The red salt pig arrived a few days ago. I’d ordered it for my husband for Christmas, but he opened the Amazon box and saw it, miraculously unbroken, chucked in there with some nuts and bolts and wood polish. My order had gotten jumbled up with his.
“What the heck is this?” He held up the Émile Henry piece of pottery which, empty, looked like a five-inch replica of a ship’s smokestack, not like the elegant salt holder that stands proud alongside every French stove, the one I’d been meaning to buy for 10 or maybe 15 years.
“It’s called a salt pig,” I said. “It’s supposed to keep salt from clumping. Apparently ‘pig’ means ‘earthenware vessel’ in ancient Scottish.”
“Looks like a PVC pipe elbow.” He shrugged and took his new nuts and bolts to the garage.
No point in wrapping and putting it under the tree for him now.
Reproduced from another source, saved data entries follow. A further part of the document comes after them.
1. a-SiO$_{2}$ slab with 4.1 surface OH per nm², reaction O-[C4H12NSi]* + HfCpCl3 → O-Hf(C5H5)Cl2* + [C4H12NSi]Cl (HfCpCl3 = trichloro(cyclopentadienyl)hafnium) at a full inhibitor layer of bis(dimethylamino)dimethylsilane (bound by SiMe2(NMe2)2 + H* → SiC4H12N* + C2H7N; 2.1 per nm²), less one molecule per cell,, in-plane cell area 1.45 nm²: rev-vdW-DF2//r²SCAN+rVV10 (remark: not checked against measurements; one patch of a glass that a learned potential made; the reference layer relaxed to a lower form; the slab has a lower form) transition-state energy (relative to the separated reactants) 1.13 eV, activation barrier (from the adsorbed state) 1.79 eV, reaction energy (from the separated reactants to the adsorbed products) 0.13 eV, reaction energy (from the separated reactants to the separated products) 0.33 eV
2. otherwise H-passivated Si(001)-2×1 surface, reaction Ge2H6(g) → GeH3* + GeH3* (dissociative adsorption; GeH3 goes to the Si atom and GeH3 to the P atom) at the two atoms of one dimer (bare Si and bare P), in-plane supercell area 2.36 nm²: r²SCAN+rVV10 (remark: not checked against measurements) adsorption energy before reaction (negative if bound) -0.41 eV, reaction energy (from the separated reactants to the product) -0.79 eV
3. amorphous In-Ga-Zn oxide (In:Ga:Zn = 2:1:2), O atom (bonded to 2 In and 2 Zn; 3.07 Å from the defect) at an O vacancy holding one H (charge +1; as H on metal; the missing O was bonded to 2 Ga and 1 Zn; nearest metals Ga at 1.8 Å, Zn at 2.1 Å, Ga at 2.3 Å, Zn at 2.9 Å and In at 3.2 Å): DFT-r2SCAN (remark: such values missed their lab check; a learned potential made the glass) quadrupole coupling C_Q of ¹⁷O -3.11 MHz, field-gradient asymmetry η 0.45
4. iridium (Ir) (Fm-3m), free-standing (100) nanofilm (thickness 0.77 nm), 4 atomic layers thick, top surface covered by an ordered nitrogen overlayer at 6.7 atoms nm⁻²: DFT-r2SCAN (remark: this method missed its lab check on elements' work functions) work function (mean of the top and bottom faces) 5.46 eV
5. polar orthorhombic ZrO$_{2}$ whose cation sites are 3.12% Y and 3.12% Sc, with 1.56% of the O sites vacant to compensate, unstressed, one Zr$_{30}$YScO$_{63}$ SQS, uniform polarization inversion, SA-type oxygen displacement across the cation planes, Pbcm structure on the path: DFT-r2SCAN (remark: the same calculation in r2SCAN+rVV10 missed its lab check; real films switch at far lower fields) intrinsic coercive field from the path's steepest slope (forward) 15.5 MV/cm, intrinsic coercive field from the path's steepest slope (backward) 15.1 MV/cm
6. interstitial H in the near-interface region of the Al$_{2}$SiO$_{5}$/GaN(0001) system, 5.1 Å into the GaN from interface 2, the N face, (000-1), of GaN against Al2SiO5, bonded to 1 Ga + 1 N at charge +1, bonded to 3 Ga at charge -1: TASK (remark: one site in one model; one charge is only metastable; the same calculation in HSE06 missed its lab check) transition level above valence band of GaN (+1/0) 3.30 eV
7. TiN(111), with a full layer of O in the places of the next N, after adsorbing 9.7 Cl per nm², removal of one surface atom as Ti(g), 0.93 nm² cell: RPBE//r²SCAN+rVV10 (remark: not checked against measurements; a rebuilt layer, which a real surface needn't reach; an upper bound) removal energy (at the easiest site found, with any ligands taken from the surface) 11.78 eV
8. polar orthorhombic Hf$_{0.5}$Zr$_{0.5}$O$_{2}$ whose cation sites are 3.12% Al and 3.12% Ga, with 1.56% of the O sites vacant to compensate, fully relaxed, one Hf$_{15}$Zr$_{15}$AlGaO$_{63}$ SQS, uniform switching through the tetragonal P4_2/nmc structure: HSE06 on r²SCAN+rVV10 geometries (remark: the tetragonal structure is distorted) theoretical band gap (at the transition state) 5.1 eV
9. the gas-phase reaction In(Me-amd)3 → In(Me-amd)2 + Me-amd, Me-amd: N,N'-dimethylacetamidinato: ωB97M-V//PBE0-D3(BJ) (remark: not checked against measurements) bond dissociation enthalpy at 298 K 326.6 kJ/mol, Gibbs energy of reaction at 298 K and 1 bar 267 kJ/mol, Gibbs energy of reaction at 500 K and 1 bar 224 kJ/mol, Gibbs energy of reaction at 700 K and 1 bar 181 kJ/mol
10. a-InGaZnO (In:Ga:Zn = 4:1:1), In atom (bonded to 4 O; 2.87 Å from the defect) at an O vacancy holding one H (charge -1; as H on metal; the missing O was bonded to 3 In and 1 Ga; nearest metals In at 2.2 Å, In at 2.2 Å, Ga at 2.6 Å, In at 2.9 Å and In at 3.0 Å): DFT-r2SCAN (remark: not checked against measurements; a learned potential made the glass; metals trap two of the electrons, and in HSE06 such forms are almost never as stable as charge +1; includes a lasting rearrangement of the glass; without the cell's charged background, about 0.2 eV higher per unit of positive charge; with the core hole its sign may differ) initial-state In 1s binding-energy shift (relative to its element's mean in the defect-free film) 0.66 eV, initial-state In 1s binding-energy shift (relative to the same atom without the defect) 0.21 eV
11. CCHCHC adsorbed on Ru(0001) precovered with 2.0 CN per nm², 1.02 nm² cell: optB88-vdW//rev-vdW-DF2 (remark: the same calculation in rev-vdW-DF2 missed its lab check on clean surfaces) formation energy (against CH4(g) and H2(g)) 3.66 eV, change in adsorption energy from the clean surface (positive if weaker) 0.11 eV
12. HfO$_{2}$/InP(001) stack (In-terminated substrate), model's 2 In atoms bonded to four O and one P in the InP in a stack: PBEsol on HSE06 geometries (remark: atoms' shifts narrowly missed their lab check; one small model of the interface) mean initial-state In 3d binding-energy shift (relative to the mean line inside the InP) -0.50 eV, lowest initial-state In 3d binding-energy shift (relative to the mean line inside the InP) -0.63 eV, highest initial-state In 3d binding-energy shift (relative to the mean line inside the InP) -0.37 eV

I filled the glossy pig with the fancy French salt I’d bought five or maybe 10 years ago and placed it next to the stove, but it still felt empty.
In the B.A. era (Before Amazon), if I’d had a hankering for a red salt pig, I would have bought one at a store (if I managed to find one) after first inspecting it and all the other salt pigs for any nicks or cracks. Or perhaps I would have chanced upon one in France and brought it home, nestling it snug in my suitcase. I would have wrapped it in bright paper and tied it with a bow. I might even have composed a little riddle for the tag, since my husband certainly wouldn’t be expecting a red salt pig under the Christmas tree and it would be fun to watch him guess. He wouldn’t have mentioned it resembling a PVC pipe elbow, and he would have known I had really bought the pig for myself.